- **Work request**:
Print, in exact form, the lines below from the one containing "ZrAuGa in P63mc" through the one containing "experiment: volume = 16.88", and omit all others.

Records contained in a dataset

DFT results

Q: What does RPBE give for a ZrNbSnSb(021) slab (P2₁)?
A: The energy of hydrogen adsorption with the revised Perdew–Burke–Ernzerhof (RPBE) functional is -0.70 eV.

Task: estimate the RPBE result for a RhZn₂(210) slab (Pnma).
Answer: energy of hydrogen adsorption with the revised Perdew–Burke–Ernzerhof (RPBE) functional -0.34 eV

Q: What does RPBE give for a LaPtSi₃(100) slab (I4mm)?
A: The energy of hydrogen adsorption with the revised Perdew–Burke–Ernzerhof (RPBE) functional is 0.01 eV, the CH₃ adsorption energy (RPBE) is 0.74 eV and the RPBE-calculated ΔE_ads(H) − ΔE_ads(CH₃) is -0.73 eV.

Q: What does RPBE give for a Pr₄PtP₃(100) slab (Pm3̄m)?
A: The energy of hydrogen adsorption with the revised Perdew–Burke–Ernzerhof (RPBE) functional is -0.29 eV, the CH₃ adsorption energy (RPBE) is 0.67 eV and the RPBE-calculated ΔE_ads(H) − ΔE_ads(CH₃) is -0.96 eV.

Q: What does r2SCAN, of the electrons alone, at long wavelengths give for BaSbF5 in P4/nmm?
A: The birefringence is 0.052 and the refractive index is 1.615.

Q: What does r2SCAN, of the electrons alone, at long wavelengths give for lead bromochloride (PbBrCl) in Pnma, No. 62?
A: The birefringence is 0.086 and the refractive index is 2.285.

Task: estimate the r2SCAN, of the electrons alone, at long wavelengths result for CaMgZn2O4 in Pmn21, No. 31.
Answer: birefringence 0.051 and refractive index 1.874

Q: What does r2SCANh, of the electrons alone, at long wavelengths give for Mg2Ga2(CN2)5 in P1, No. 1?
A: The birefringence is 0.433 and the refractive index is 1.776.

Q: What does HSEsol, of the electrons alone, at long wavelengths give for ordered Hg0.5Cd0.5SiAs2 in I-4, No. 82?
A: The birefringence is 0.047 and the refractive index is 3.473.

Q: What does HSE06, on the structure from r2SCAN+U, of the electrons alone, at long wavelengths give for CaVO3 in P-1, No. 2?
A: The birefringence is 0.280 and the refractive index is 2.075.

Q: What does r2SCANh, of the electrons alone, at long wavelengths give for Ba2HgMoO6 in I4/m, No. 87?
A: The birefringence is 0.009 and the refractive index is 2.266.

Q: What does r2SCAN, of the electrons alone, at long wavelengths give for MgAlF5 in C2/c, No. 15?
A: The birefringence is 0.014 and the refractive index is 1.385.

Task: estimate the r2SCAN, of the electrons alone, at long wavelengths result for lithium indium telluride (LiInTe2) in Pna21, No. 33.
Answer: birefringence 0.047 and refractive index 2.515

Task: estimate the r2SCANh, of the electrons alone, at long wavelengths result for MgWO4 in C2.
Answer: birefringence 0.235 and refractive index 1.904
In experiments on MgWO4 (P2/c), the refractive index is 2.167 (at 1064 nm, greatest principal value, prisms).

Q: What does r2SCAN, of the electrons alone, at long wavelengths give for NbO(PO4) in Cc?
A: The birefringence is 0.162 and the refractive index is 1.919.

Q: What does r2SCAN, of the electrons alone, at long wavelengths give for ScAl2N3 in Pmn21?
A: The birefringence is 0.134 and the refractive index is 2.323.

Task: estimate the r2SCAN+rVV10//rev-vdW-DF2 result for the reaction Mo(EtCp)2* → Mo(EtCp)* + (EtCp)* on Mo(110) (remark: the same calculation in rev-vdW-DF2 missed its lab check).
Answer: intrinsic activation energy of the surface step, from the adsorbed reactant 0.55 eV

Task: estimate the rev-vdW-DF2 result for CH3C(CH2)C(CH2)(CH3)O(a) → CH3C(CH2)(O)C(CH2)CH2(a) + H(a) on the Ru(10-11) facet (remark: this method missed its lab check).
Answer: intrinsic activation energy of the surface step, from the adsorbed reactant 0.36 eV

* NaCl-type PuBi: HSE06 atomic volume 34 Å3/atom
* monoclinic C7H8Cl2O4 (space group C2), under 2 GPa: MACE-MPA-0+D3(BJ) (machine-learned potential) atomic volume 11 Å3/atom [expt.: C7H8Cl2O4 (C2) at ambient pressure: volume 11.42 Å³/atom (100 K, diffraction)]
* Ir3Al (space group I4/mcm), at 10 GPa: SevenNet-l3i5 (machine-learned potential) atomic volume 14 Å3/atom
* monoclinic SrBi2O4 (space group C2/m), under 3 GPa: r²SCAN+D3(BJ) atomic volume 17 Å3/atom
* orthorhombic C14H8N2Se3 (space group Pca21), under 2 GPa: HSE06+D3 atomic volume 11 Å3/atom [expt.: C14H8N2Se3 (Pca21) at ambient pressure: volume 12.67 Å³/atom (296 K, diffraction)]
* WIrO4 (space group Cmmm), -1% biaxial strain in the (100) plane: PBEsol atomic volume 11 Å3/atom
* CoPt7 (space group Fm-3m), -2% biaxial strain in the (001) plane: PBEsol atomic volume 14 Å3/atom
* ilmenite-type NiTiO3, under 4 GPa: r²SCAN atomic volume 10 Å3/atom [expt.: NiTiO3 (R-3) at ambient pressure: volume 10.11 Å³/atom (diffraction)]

==

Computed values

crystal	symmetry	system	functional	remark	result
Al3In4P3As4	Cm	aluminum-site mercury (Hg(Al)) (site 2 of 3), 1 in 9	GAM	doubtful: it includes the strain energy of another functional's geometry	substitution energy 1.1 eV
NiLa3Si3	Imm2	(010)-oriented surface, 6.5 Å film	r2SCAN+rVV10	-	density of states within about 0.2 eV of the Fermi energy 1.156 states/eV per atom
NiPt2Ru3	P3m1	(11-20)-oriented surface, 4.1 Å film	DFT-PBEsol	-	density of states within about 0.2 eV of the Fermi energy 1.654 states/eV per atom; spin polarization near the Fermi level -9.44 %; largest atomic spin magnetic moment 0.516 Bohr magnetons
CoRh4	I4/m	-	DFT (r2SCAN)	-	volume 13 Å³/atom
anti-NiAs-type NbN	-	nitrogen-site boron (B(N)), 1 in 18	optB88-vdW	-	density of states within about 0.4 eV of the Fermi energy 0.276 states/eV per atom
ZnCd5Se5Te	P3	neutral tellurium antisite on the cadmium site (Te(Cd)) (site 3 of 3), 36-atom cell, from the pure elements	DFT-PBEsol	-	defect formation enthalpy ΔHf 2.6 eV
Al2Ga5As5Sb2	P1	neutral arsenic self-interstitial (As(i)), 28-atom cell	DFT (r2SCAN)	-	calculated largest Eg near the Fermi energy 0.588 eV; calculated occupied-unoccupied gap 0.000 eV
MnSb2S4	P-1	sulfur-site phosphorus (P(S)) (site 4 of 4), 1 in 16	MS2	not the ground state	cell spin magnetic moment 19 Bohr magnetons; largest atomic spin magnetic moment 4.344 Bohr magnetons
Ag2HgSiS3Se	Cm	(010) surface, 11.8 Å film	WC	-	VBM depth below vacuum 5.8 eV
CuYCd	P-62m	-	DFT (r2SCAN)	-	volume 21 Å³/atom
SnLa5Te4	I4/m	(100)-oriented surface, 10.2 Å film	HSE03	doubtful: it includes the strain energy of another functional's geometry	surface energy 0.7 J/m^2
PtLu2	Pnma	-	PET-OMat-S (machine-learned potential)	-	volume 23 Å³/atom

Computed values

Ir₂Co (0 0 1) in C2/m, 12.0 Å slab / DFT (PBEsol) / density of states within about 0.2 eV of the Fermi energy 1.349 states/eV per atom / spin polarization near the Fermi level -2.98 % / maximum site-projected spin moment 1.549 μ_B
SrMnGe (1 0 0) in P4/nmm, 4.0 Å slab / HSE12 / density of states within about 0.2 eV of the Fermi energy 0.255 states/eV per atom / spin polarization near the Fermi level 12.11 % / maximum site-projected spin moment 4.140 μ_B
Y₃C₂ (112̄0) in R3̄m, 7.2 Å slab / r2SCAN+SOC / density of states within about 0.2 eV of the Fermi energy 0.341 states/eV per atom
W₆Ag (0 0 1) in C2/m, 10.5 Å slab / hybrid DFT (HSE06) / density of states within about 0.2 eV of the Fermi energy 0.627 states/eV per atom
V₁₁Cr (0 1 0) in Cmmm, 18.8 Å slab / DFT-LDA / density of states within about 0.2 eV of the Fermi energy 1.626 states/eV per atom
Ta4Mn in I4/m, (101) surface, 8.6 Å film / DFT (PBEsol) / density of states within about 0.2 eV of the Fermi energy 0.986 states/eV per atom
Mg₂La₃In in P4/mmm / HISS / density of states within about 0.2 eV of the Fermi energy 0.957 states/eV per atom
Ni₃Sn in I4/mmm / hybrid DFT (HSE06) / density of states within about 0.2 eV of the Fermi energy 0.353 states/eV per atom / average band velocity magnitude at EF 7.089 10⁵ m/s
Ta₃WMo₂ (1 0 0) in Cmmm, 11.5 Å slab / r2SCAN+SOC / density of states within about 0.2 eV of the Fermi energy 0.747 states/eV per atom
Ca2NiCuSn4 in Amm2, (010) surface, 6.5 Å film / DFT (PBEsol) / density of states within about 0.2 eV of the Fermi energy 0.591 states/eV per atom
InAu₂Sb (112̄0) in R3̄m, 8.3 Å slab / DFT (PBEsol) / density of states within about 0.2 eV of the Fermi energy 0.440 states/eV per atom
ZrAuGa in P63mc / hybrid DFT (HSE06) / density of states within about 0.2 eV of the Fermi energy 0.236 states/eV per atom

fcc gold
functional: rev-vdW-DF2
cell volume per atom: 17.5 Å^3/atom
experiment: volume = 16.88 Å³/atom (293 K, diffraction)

- **Answer below**:
ZrAuGa in P63mc / hybrid DFT (HSE06) / density of states within about 0.2 eV of the Fermi energy 0.236 states/eV per atom

fcc gold
functional: rev-vdW-DF2
cell volume per atom: 17.5 Å^3/atom
experiment: volume = 16.88 Å³/atom (293 K, diffraction)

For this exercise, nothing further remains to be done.